A. S. Byatt, Possession (Vintage 1991)
https://www.goodreads.com/book/show/41219.Possession?ac=1&from_search=true&qid=I6SN8nY1ey&rank=1
Roland Michell is a researcher investigating the work of (fictional) Victorian poet Randolph Ash. In a library he happens upon some correspondence from Ash to a lady, whom he believes to be the (fictional) poet Christabel LaMotte. The fictional poets are loosely based on Robert Browning and Christina Rossetti.
Roland pursues the subject from library to stately home, hoping to achieve an academic scoop before rival researcher Mortimer Cropper—who also pursues a literary-research relationship with Beatrice Nest—beats him to it. Roland collaborates with Maud Bailey, some relative of Christabel’s. The blossoming relationship between Roland and Maud parallels that of Ash and Christabel.
Christabel is described as ‘generic Victorian lady, specific shy poetess’. She wore ‘emerald green boots’ and had ‘a hint of greenness’ in her hair, drawing a poetic comparison to the fishy-serpent-fairy Melusina, about whom she wrote an epic poem. Her poetry had apparently been received differently by subsequent generations of feminists—‘swing skirted and lipsticked in the 50s, miniskirted and trailing Indian cotton in the 60s, black-lipped under pre-Raphaelite hairbrushes in the 70s’. There is much imagery of Nimue bewitching Merlin under the hawthorn, entrapped females, ladies sleeping enchanted in glass coffins, ladies enveloped by waves.
Roland and Maud discover that Ash’s and Christabel’s affair drove Christabel’s companion-maybe-lover Blanche Glover to suicide and resulted in a lovechild Ash never knew about.
This Booker winner is considered a work of ‘postmodern literature’, categorised as ‘historiographic metafiction’, combining historical fiction with metafiction (which continually reminds the audience to be aware they are reading a fictional work). As such it uses frequent allusions to other artistic, historical and literary texts. There are entire chapters consisting only of Ash’s and Christabel’s wordy, erudite correspondence and other entire chapters of poems or journal entries.

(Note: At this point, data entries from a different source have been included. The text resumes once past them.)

{"formula": "iridium (Ir)", "sg": "Fm-3m", "case": "single gallium impurity atom", "xc": "ML-DFT-r2SCAN", "heat of solution ΔH_sol from the pure element [eV]": -0.46}
{"formula": "scandium (Sc)", "sg": "P6/mmm", "case": "single magnesium impurity atom", "xc": "ML-DFT-r2SCAN", "heat of solution ΔH_sol from the pure element [eV]": 0.01}
{"formula": "fcc germanium", "case": "single cobalt impurity atom", "xc": "ML-DFT-r2SCAN", "heat of solution ΔH_sol from the pure element [eV]": 0.88}
{"formula": "titanium (Ti)", "sg": "P6_3/mmc", "case": "single tantalum impurity atom", "xc": "ML-DFT-r2SCAN", "heat of solution ΔH_sol from the pure element [eV]": 0.33}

Predictions of a model fitted to DFT for possibly hypothetical materials.

compound & symmetry & system & functional & remark & result \\
\hline
PbHf0.5Sn0.5O3/KTa0.5Sb0.5O3 on KTaO3(001) & - & - & an ML model of a dielectric-dependent hybrid with spin–orbit coupling & this method failed a lab check & conduction band step from PbHf₀.₅Sn₀.₅O₃ to KTa₀.₅Sb₀.₅O₃ 0.65 eV \\
Pb(001) in contact with TiO2-ended cubic perovskite-structured SrTiO₃(001) & - & - & ML-r2SCAN+rVV10 with HSE06 band edges & - & n-type SBH 0.30 eV \\
SrMnWO₆(101̄) & P1̄ & - & ML-r2SCAN+U & - & surface energy γ 0.79 J/m2 \\
Ba₅Sb₄ & Cmce & Mn incorporated on the Sb sublattice (Mn_Sb) & ML-HSE & further charges may be stable & (+1/0) level relative to the valence band maximum 0.14 eV \\
YBi₂S₄Te & P4/mmm & - & ML-r²SCAN & - & plasma frequency 3.10 eV \\
TiSnS₄(101̄) & P2/m & - & ML-RPBE & - & RPBE ΔE_ads(*N) 1.57 eV \\
NaLaNi & Cmcm & - & ML-r²SCAN & - & G-modulus 8.7 GPa \\
Ag₄AuIn(111) & C2/m & - & ML-r²SCAN & - & WF 4.36 eV \\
Approximate values from a learned model:

When GaMnCrTa in F-43m, cubic is calculated with ML-DFT-r2SCAN, the shear modulus G is 120 GPa.

When Zr2NiTe2 in P63/mmc is calculated with ML-DFT-r2SCAN, the shear modulus G is 26.5 GPa.

When an yttrium vacancy (V_Y) in Ti3Mg2YS8 in R-3m, rhombohedral (in the growth limit that most favours this defect) is calculated with ML-r2SCAN with HSE06 band edges (remark: further charges may be stable), the formation energy for EF in the middle of the band gap is 1.29 eV.

When La2O3-doped SiO2 glass (3.6 mol% La2O3) is calculated with ML-DFT-r2SCAN (remark: a learned potential made the glass), the predicted bandgap with tail states is 4.86 eV.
Neural-network predictions for known or invented materials

When (Al2O3)0.316(La2O3)0.188(TiO2)0.346(SiO2)0.15 glass is calculated with ML-DFT (r2SCAN) (remark: a learned potential made the glass), the formation energy is -3.29 eV/atom.
When (Al2O3)0.325(SiO2)0.57(TiO2)0.106 glass is calculated with ML-DFT (r2SCAN) (remark: a learned potential made the glass), the formation energy is -3.02 eV/atom.
We ran ML-r2SCAN+D3 on Ta20Te22Se58 glass (at.%) (remark: a learned potential made the glass) and found that its formation energy is -0.41 eV/atom.
We ran ML-r2SCAN+D3 on As28Se72 glass (at.%) (remark: a learned potential made the glass) and found that its formation energy is 0.01 eV/atom.
We ran ML-DFT (r2SCAN) on (SiO2)0.925(Al2O3)0.075 glass (remark: a learned potential made the glass) and found that its formation energy is -2.93 eV/atom.
We ran ML-DFT (r2SCAN) on TiO2–SiO2 glass (64 mol% TiO2, 36 mol% SiO2) (remark: a learned potential made the glass) and found that its formation energy is -2.92 eV/atom.
We ran ML-DFT (r2SCAN) on (SiO2)0.663(TiO2)0.267(Y2O3)0.07 glass (remark: a learned potential made the glass) and found that its formation energy is -3.07 eV/atom.
We ran ML-r2SCAN+D3 on Se70Sb30 glass (remark: a learned potential made the glass) and found that its formation energy is -0.10 eV/atom.
We ran ML-r2SCAN+D3 on Ge44As29Se27 glass (at.%) (remark: a learned potential made the glass) and found that its formation energy is -0.01 eV/atom.
When amorphous As38Te9S53 is calculated with ML-r2SCAN+D3 (remark: a learned potential made the glass), the formation energy is -0.03 eV/atom.
We ran ML-DFT (r2SCAN) on amorphous Si52Ta31La17 oxide (remark: a learned potential made the glass) and found that its formation energy is -3.07 eV/atom.
When Sn41Sb11Te48 glass (at.%) is calculated with ML-r2SCAN+D3 (remark: a learned potential made the glass), the formation energy is -0.08 eV/atom.
We ran ML-DFT (r2SCAN) on amorphous Sc57Si43 oxide (remark: a learned potential made the glass) and found that its formation energy is -3.32 eV/atom.
We ran ML-r2SCAN+D3 on As55Te45 glass (at.%) (remark: a learned potential made the glass) and found that its formation energy is 0.12 eV/atom.
When amorphous As32Ge8Si8S43Se9 is calculated with ML-r2SCAN+D3 (remark: a learned potential made the glass), the formation energy is -0.20 eV/atom.
When (SrO)0.693(Al2O3)0.176(Ta2O5)0.131 glass is calculated with ML-DFT (r2SCAN) (remark: a learned potential made the glass), the formation energy is -3.17 eV/atom.
We ran ML-DFT (r2SCAN) on (MgO)0.544(Al2O3)0.266(TeO2)0.19 glass (remark: a learned potential made the glass) and found that its formation energy is -2.76 eV/atom.
When Si0.5Mg0.5O1.35N0.1 glass is calculated with ML-DFT (r2SCAN) (remark: a learned potential made the glass), the formation energy is -2.78 eV/atom.
When Si0.59Mg0.35Ti0.06O0.88N0.52 glass is calculated with ML-DFT (r2SCAN) (remark: a learned potential made the glass), the formation energy is -2.21 eV/atom.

‘There’s a reference to almost everything in Randolph Ash, sooner or later’ is said about the fictional poet’s work, which I feel goes for Byatt’s work, too. This is–and I have been looking for one, after a slew of easy-read who-dunnits—a thoroughly grown-up book. It was very hard to get into; I’ve tried off and on to start reading it over a space of three years (and I confess, I skipped over the poems). In this quick-swipe, dumbed-down day and age, it’s hard to devote such a block of time as is required to read such a meaty work. We’ve got to keep trying, lest we forget how.